Tuesday, June 24, 2014
Page 7
IN MY OPINION (Column)
This Is Why Californians Don’t Trust State Government
By JON COUPAL
Californians don’t trust state government. A recent survey by the Public Policy Institute of California reveals that only 6 percent of voters believe that government does not waste much money. You read correctly—only 6 percent have confidence that tax revenue is being spent wisely.
Of course the entrenched political class based in Sacramento would have you believe that state government always operates with integrity — even though currently three state Senators are on leave because of criminal conduct ranging from perjury to taking bribes and gun running—and makes efficient use of every taxpayer dollar. The problem, they say, is not the conduct of bureaucrats and politicians, it is that taxpayer advocate curmudgeons, like this writer, are constantly finding fault and exaggerating minor mistakes.
Okay, let’s take a closer look at government efficiency, honesty and accountability based on headline stories from just the last week or so. And while doing so, let’s try to keep in mind Napoleon’s words, “Never ascribe to malice that which is adequately explained by incompetence.”
Certainly the following scandal chronicled by Emily Bazar of the Center for Health Reporting can be ascribed to incompetence. Nearly 1 million Californians are stuck in a backlog of Medi-Cal applications. When enrollment began last October, after California expanded coverage under Obamacare, those who might be eligible were told to apply at the Covered California website, the state’s’ health insurance exchange.
As Bazar reports, the Covered California website, which cost $454 million and counting, couldn’t communicate with the county systems for months. The website also had programming defects that caused applications to be wrongly denied and put on hold.
Is it too much to suggest that this treatment of low income Californians, some of whom are getting sick as they wait for coverage, is beginning to make Medi-Cal look like the Veterans Administration that is under fire for delaying care for critically ill vets?
But wait, as infomercials like to trumpet, there’s more!
Writing in the Sacramento Bee, describes featherbedding by the California Department of Transportation. The Legislative Analyst’s Office (LAO) concludes, that the governor’s proposed budget “would result in the program being overstaffed by about 3,500 full-time equivalents beginning in 2014-15 at a cost of more than $500 million.” To address the surplus worker problem, lawmakers approved a minuscule 195-position cut and then “added back in almost exactly that number of positions to develop a $1 billion ‘shelf’ of projects to be built if and when there’s money to build them.” Bottom line for taxpayers, no change in the status quo.
Perhaps this is where Napoleon’s words quoted above should be reexamined in light of what Einstein is said to have added, “but don’t rule out malice.”
But wait, there is still more.
An investigation by the Sacramento Bee reveals that California state departments have been padding their budgets by taking money for unfilled employee positions.
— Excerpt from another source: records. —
We ran DFT-r2SCAN on Cd6S2SeTe3 in No. 156 (+2% strain along [0001], no Poisson relaxation) and found that its E(ε) − E(0) is 2.565 meV/atom and its uniaxial stress (+ tensile, − compressive) is 1.550 GPa.

We ran DFT-PBEsol on Zn4CoY in No. 216 (at a pressure of 2.5 GPa) and found that its directional harmonic mean hole mass ⟨1/mh*⟩⁻¹ is 0.185 mₑ.

When AuPtRh2Mg4 in No. 166 (-1% isotropic strain within the (0001) plane) is calculated with PBEsol+DMFT, the computed VBM–CBM gap is 0.00 eV.

We ran DFT-HSE06 on ordered Al0.5Ga0.5B2 in No. 70 (remark: doubtful: it includes the strain energy of another functional's geometry) and found that its energy relative to the ordered Immm structure is 3.330 meV/atom.

We ran PET-OMat-S (machine-learned potential) on Fe2Ru9Pd in P4/mmm and found that its shear modulus (VRH average) is 157.0 GPa, its Young's modulus (Voigt–Reuss–Hill average) is 384.8 GPa, its elastic stiffness constant C11 is 379.5 GPa, its elastic stiffness constant C12 is 162.8 GPa, its elastic stiffness constant C13 is 161.7 GPa and its elastic stiffness constant C33 is 373.6 GPa.

When TiScNa2O4 in No. 10 is calculated with DFT-PBEsol, the V/N is 11.1 Å³ per atom.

While the law requires that the agencies lose the money if a position goes vacant for more than six months, officials have been able to game the system by transferring employees in and out before the deadline, thus avoiding a cut to their budget. While lawmakers Just learning of this scam are publicly promising quick action to curtail a practice that is costing taxpayers millions of dollars annually, few are holding their breath in anticipation of a prompt resolution.
These examples of waste, fraud and abuse of taxpayer dollars come from recent headlines, and it would not be imprudent to suspect they are just the tip of the iceberg. Is it any wonder that Californians don’t trust state government?